Gonzo Morales – Gonzotown: Prologue- The End Of Gonzo Morales (Self-release)

Seemingly non-existent in the deep vortex of information that is the Internet, Gonzo Morales are a concept-driven five piece, from erm... Gonzotown. Their debut LP seems to arrive on the wind, a mere messenger of this blistering hellhole of insanity, a place steeped in fantastical folklore and placed somewhere in North America- presumably it's a little desert town somewhere near Texas, home to a few cacti and a lone tumbleweed. They've clearly put in a ridiculous amount of effort into conjuring up a backstory for this, the first part of what appears to be a rock saga.

Released Oct 7th, 2012 via self-release / By Larry Day
Gonzo Morales – Gonzotown: Prologue- The End Of Gonzo Morales (Self-release) Opening with a prelude of radio-static spoken word history of Gonzotown, describing the peculiar surroundings and culture, and introducing our hero, Morales. Backed by a menacing, agitated acoustic guitar, it does a swell job of setting the scene. The first real chunk of music we can set our ears upon is 'Beatencrippledburied', a riff-heavy rock number recalling early grunge and channelling the storytelling talent of Norse metal. There is waddling bass, thumping along behind squawking guitar welts and stuttering drums.

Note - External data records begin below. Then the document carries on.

With r²SCAN, we obtain for an interstitial Si atom (Si(i)) in ZrTa2C in Cmmm, No. 65 (remark: with one C atom pushed out of its site, with the framework broken) a Si–host binding energy for a single guest atom of -1.71 eV.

TaNb2MoW12 [Fmmm], under 4 GPa pressure; BEEF-vdW; calculated electronic band gap: 0.00 eV
Sn3Ge2Si7 [P3m1], -2% biaxial strain in the (11-20) plane; hybrid DFT (HSE06); calculated electronic band gap: 0.45 eV
KRbCd2Rh2Cl12 [C2]; DFT-PBEsol; calculated electronic band gap: 1.92 eV
Heusler MnCo2Si [Fm-3m], -2% biaxial strain in the (111) plane; PBEsol+SOC; calculated electronic band gap: 0.00 eV [expt.: unstrained MnCo2Si (full-Heusler, Fm-3m): band gap 0 eV (metallic, no gap)]
LiCrS2 [C2/m], under 3 GPa pressure; HSEsol (remark: doubtful: the k-points may have missed a band edge, or a crossing of bands); calculated electronic band gap: 2.06 eV
Ti2V4MoWC4 [Cm]; HISS+SOC; calculated electronic band gap: 0.00 eV
La4PdCuZn2 [P-6m2]; HSE03; calculated electronic band gap: 0.00 eV
W3Pt2Ni [P4/mmm]; HSE03; calculated electronic band gap: 0.00 eV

Simulation summary

According to SOGGA, a neutral Mn-on-N antisite defect in Mn6N in C2/m (28-atom host supercell, Mn-rich regime) (remark: doubtful: it includes the strain energy of another functional's geometry) has a ΔEf of 2.70 eV.
According to DFT-r2SCAN, neutral interstitial C in Co3Rh in P6_3/mmc (24-atom host supercell, Co-rich regime) has a ΔEf of 1.03 eV.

DFT results

DFT-r2SCAN gives orthorhombic CaSc2O4 (calcium scandate) (Pnma) a shear modulus of 92 GPa and a Young's modulus of 231 GPa.

r2SCAN+rVV10 gives rhombohedral KAcTe2 (R-3m) a shear modulus of 16 GPa and a Young's modulus of 41 GPa.

DFT-r2SCAN predicts that Hf2B2Bi (P-6m2) has a shear modulus of 70 GPa and a Young's modulus of 182 GPa.

DFT-r2SCAN gives Sc2TcAu (P4/mmm) a shear modulus of 44 GPa and a Young's modulus of 119 GPa.

In experiments on Mg3Sb2 (P-3m1), the shear modulus is 15.7 GPa (resonant ultrasound spectroscopy) and the Young's modulus is 41 GPa (approximate value). r2SCAN+rVV10 predicts that Mg3Sb2 (I-42d) has a shear modulus of 22 GPa and a Young's modulus of 57 GPa.

DFT-PBEsol gives cubic TiCrTc2 (Fm-3m) a shear modulus of 120 GPa and a Young's modulus of 313 GPa.

DFT-r2SCAN gives rhombohedral SrPbSn2 (R-3m) a shear modulus of 16 GPa and a Young's modulus of 43 GPa.

DFT-r2SCAN gives spinel CdRh2O4 a shear modulus of 44 GPa and a Young's modulus of 122 GPa.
DFT results

PBE+D3(BJ) predicts that a nanosheet of tantalum disulfide (parallel-stacked bilayer, S on top of S) has a workfunction of 5.9 eV.
vdW-DF-cx gives a nanosheet of niobium disulfide (double layer, 180° relative rotation, S facing a hollow of the other layer) a workfunction of 6.2 eV.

Calculated properties

formula  theory  minimum pitch between two waveguides at 633 nm [nm]
scheelite-type BaWO4  MPB, on r2SCAN with the gap of HSE06  1334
DFT results

## hexagonal Mo1 Pt1 (No. 187), same cell size and shape as MoRu
r²SCAN results
room-temperature resistivity: 9 μΩ·cm

## cubic Ag1 Al1 Sn1 (No. 216), same cell size and shape as PtAlSn
r²SCAN results
room-temperature resistivity: 15 μΩ·cm

## cubic Ag1 Al1 Ga1 Ni1 (No. 216)
r²SCAN results
room-temperature resistivity: 12 μΩ·cm

## hexagonal Mg1 Pd5 (No. 189), same cell size and shape as Pd5Zn
PBEsol results
room-temperature resistivity: 18 μΩ·cm

## orthorhombic Al2 Co1 Ru1 (No. 65)
r²SCAN results
room-temperature resistivity: 6 μΩ·cm

## Mo3IrRuAl3 (P3m1)
PBEsol results
room-temperature resistivity: 48 μΩ·cm

## cubic Hf4 N1 (No. 221)
PBEsol results
room-temperature resistivity: 26 μΩ·cm

## BaMgZn2Ga2 (P-3m1)
PBEsol results
room-temperature resistivity: 29 μΩ·cm

## TaZr2TiN4 (Pmm2), on the lattice of HfZr2TiN4
r²SCAN results
room-temperature resistivity: 29 μΩ·cm

## Sr2Zn3 (P-3m1)
PBEsol results
room-temperature resistivity: 28 μΩ·cm

## GeTi2SiSb2 (P-4m2)
PBEsol results
room-temperature resistivity: 21 μΩ·cm

## tetragonal Ca1 N1 Rh1 Si1 (No. 129)
r²SCAN results
room-temperature resistivity: 43 μΩ·cm

## tetragonal Al2 Ru5 Ta2 Ti1 (No. 123)
PBEsol results
room-temperature resistivity: 13 μΩ·cm

## orthorhombic B2 Hf1 Ta1 (No. 38)
r²SCAN results
room-temperature resistivity: 13 μΩ·cm

## tetragonal Au1 Cu2 Pd5 (No. 139)
r²SCAN results
remark: doubtful
room-temperature resistivity: 7 μΩ·cm

## Be (P63/mmc), +5.4% shear strain between [0001] and [11-20]
PBEsol results
room-temperature resistivity: 4 μΩ·cm
experiment: unstrained Be (α hcp, P63/mmc): resistivity 4 μΩ cm (293 K)

## A15 Nb3Sb, (110)-plane biaxial strain: +2.4%
PBEsol results
room-temperature resistivity: 72 μΩ·cm
experiment: unstrained Nb3Sb (Pm-3n): resistivity 70 μΩ cm (single crystal, 295 K, spot-welded leads)

## hexagonal P1 Pd1 Zr1 (No. 189)
PBEsol results
room-temperature resistivity: 108 μΩ·cm

## tetragonal Cu1 Mg1 Sr2 (No. 99), same cell size and shape as Sr2MgAg
r²SCAN results
room-temperature resistivity: 24 μΩ·cm

## rhombohedral Nb1 P2 Ti1 (No. 160)
PBEsol results
room-temperature resistivity: 32 μΩ·cm

## orthorhombic Li1 V3 (No. 65)
PBEsol results
room-temperature resistivity: 43 μΩ·cm

## cubic Ag1 Ga1 Mg1 Rh1 (No. 216)
PBEsol results
room-temperature resistivity: 12 μΩ·cm

## hcp Ti, uniaxially strained by +2% along [0001]
PBEsol results
room-temperature resistivity: 47 μΩ·cm
experiment: unstrained Ti (P63/mmc): resistivity 42 μΩ cm (293 K, handbook value)

## TaWMo2As4 (Pmm2), on the lattice of TaWMo2P4
r²SCAN results
room-temperature resistivity: 19 μΩ·cm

Calculated properties

We ran r2SCAN+rVV10 on interstitial Si inside the layer in free-standing monolayer 2H-MoS2 (remark: the same atoms are lower as another defect; not checked against measurements) and found that its binding energy of the free neutral atom to the sheet (positive if bound) is 0.63 eV.
We ran r2SCAN+rVV10 on Mo_ad on free-standing ML 2H-WSe2 (remark: the same atoms are lower as another defect; not checked against measurements) and found that its binding energy of the free neutral atom to the sheet (positive if bound) is 0.73 eV.
When interstitial vanadium inside the layer in free-standing monolayer 2H-WS2 is calculated with r2SCAN+rVV10 (remark: the same atoms are lower as another defect; not checked against measurements), the binding energy of the free neutral atom to the sheet (positive if bound) is 0.38 eV.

Everything just sounds a little bit strange. Essentially, Gonzo Morales seem to have an epic tale of struggle and hardship on their hands, told through the medium of grungey prog-rock.

With almost choral backing vocals and a disgustingly dirty synth, 'Mortal Remains' furthers the weird-rock, but takes the pace back slightly. The guitars all swerve and slither amongst the bustling undergrowth Morales' vocalised inner monologue, creating a misty haze of rocky paranoia. The ominously titled 'The Mayor's Speech' struts in with applause and chugging guitar licks, potentially recorded live (or just injected with a blast of crowd noise), it's an evil-but-brief pep rally of darkness.

The enigmatic group, as shrouded in mystery as they are, present themselves as revivalist masters of potent storytelling. The bards of Gonzotown weave the stoner-rock of Queens Of The Stone Age, adding a jolt of dusty Americana and infusing the whole shebang with a murky dose of prog-grunge. It's all very familiar but tinged with something odd that you just can't put your finger on; when a band manages to create a concept album which not only tells a riveting story, but also delivers ruddy good music, it's tough not to imagine big things like record deals, sold-out shows and movie tie-ins. Let's pray for a swift episode two in the dangerous life of Gonzo Morales.